> [Your task]: Using the text on the getUnknownWords method below, decide whether each of these statements agrees with it, answering yes or no and quoting the deciding words: (a) Four different XPaths are relevant. (b) The XPath ending in "morphilo/w" is for setting occurrences or adding a link. (c) The parameter setXlink is declared as a String.

> [Source document]:
Since each word is identified on the basis of its projected word type, the word form, and the time range it falls into, it is these variables that
have to be checked for existence in the documents. If not in the xml documents,
*null* is returned and needs to be corrected. Moreover, user authentification must be considered. There are three different XPaths that are relevant. 

* *//service/servflags/servflag[@type='createdby']* to test for the correct user
* *//morphiloContainer/morphilo* to create the annotated document
* *//morphiloContainer/morphilo/w* to set occurrences or add a link

As an illustration of the core functioning of this method, listing :ref:`getUnknowWords` is given.

.. _getUnknowWords:

.. code-block:: java
  :caption: Mode of Operation of getUnknownWords Method
  :linenos:
  :emphasize-lines: 47, 60, 67, 69, 77

  public ArrayList<String> getUnknownWords(
   ArrayList<String> corpus, 
   String timeCorpusBegin, 
   String timeCorpusEnd, 
   String wdtpe,
   Boolean setOcc,
   Boolean setXlink,
   Boolean writeAllData) throws Exception
   {
    String currentUser = MCRSessionMgr.getCurrentSession().getUserInformation().getUserID();
    ArrayList lo = new ArrayList();
      	
    for (int i = 0; i < corpus.size(); i++)

> [Record set]:
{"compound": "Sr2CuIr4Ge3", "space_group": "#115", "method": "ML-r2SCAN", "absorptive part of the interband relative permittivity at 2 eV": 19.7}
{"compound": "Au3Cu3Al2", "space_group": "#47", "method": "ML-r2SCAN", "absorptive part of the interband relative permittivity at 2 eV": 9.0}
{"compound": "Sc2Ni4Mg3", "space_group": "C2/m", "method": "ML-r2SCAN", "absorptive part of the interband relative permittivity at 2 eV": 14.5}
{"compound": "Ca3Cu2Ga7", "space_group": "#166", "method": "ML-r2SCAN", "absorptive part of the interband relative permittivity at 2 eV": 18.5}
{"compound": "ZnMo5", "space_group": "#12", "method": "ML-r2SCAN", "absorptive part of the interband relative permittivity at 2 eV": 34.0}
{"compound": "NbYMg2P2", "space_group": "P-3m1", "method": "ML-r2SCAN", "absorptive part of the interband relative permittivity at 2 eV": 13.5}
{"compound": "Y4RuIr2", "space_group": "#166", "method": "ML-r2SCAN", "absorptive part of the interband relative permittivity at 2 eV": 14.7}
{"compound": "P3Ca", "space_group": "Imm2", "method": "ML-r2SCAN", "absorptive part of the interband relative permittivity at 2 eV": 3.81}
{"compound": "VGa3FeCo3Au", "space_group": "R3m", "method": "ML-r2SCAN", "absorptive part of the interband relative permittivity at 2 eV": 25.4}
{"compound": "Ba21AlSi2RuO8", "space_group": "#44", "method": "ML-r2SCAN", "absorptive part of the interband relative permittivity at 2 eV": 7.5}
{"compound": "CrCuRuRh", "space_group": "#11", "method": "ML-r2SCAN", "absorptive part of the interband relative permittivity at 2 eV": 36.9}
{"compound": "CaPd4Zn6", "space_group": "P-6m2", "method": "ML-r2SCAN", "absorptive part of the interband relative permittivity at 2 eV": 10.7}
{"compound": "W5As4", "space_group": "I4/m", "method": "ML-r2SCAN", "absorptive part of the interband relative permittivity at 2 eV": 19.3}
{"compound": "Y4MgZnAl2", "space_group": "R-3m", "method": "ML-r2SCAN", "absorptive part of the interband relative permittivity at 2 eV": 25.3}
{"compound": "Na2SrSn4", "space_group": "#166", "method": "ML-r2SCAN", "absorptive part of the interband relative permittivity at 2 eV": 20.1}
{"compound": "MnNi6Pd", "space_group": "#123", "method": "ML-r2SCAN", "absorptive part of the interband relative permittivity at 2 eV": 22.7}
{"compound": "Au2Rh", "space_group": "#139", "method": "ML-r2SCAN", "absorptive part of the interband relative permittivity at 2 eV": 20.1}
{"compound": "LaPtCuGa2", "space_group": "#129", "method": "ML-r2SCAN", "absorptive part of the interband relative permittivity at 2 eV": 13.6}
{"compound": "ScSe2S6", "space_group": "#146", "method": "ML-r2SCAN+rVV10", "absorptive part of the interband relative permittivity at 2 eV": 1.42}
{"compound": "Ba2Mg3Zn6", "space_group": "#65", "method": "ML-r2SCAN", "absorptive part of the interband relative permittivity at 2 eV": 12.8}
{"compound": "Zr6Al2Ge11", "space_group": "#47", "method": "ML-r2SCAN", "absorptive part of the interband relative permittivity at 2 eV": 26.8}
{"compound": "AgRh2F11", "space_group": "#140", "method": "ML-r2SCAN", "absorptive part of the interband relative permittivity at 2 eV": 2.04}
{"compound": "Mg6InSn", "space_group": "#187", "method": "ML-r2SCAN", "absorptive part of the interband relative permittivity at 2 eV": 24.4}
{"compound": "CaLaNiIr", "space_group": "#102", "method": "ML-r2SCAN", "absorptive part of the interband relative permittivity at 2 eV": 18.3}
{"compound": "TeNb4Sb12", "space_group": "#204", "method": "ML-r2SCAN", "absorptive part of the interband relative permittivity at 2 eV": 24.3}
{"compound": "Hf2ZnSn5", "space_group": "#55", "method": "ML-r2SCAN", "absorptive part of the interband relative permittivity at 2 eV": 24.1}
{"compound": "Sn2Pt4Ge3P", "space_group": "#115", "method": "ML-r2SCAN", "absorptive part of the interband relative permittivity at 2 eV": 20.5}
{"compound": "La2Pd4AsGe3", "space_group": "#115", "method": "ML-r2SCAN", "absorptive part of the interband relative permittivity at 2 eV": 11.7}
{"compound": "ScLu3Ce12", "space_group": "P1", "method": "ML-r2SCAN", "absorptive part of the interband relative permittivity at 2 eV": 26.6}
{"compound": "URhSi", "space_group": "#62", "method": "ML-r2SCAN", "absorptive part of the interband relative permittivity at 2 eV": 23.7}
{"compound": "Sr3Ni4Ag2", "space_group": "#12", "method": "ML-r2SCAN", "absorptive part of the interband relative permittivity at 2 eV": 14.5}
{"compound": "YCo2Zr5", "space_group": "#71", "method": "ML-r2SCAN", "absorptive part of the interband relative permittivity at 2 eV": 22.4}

> [Written response]:
(a) No: "There are three different XPaths that are relevant."
(b) Yes: "to set occurrences or add a link".
(c) No: "Boolean setXlink".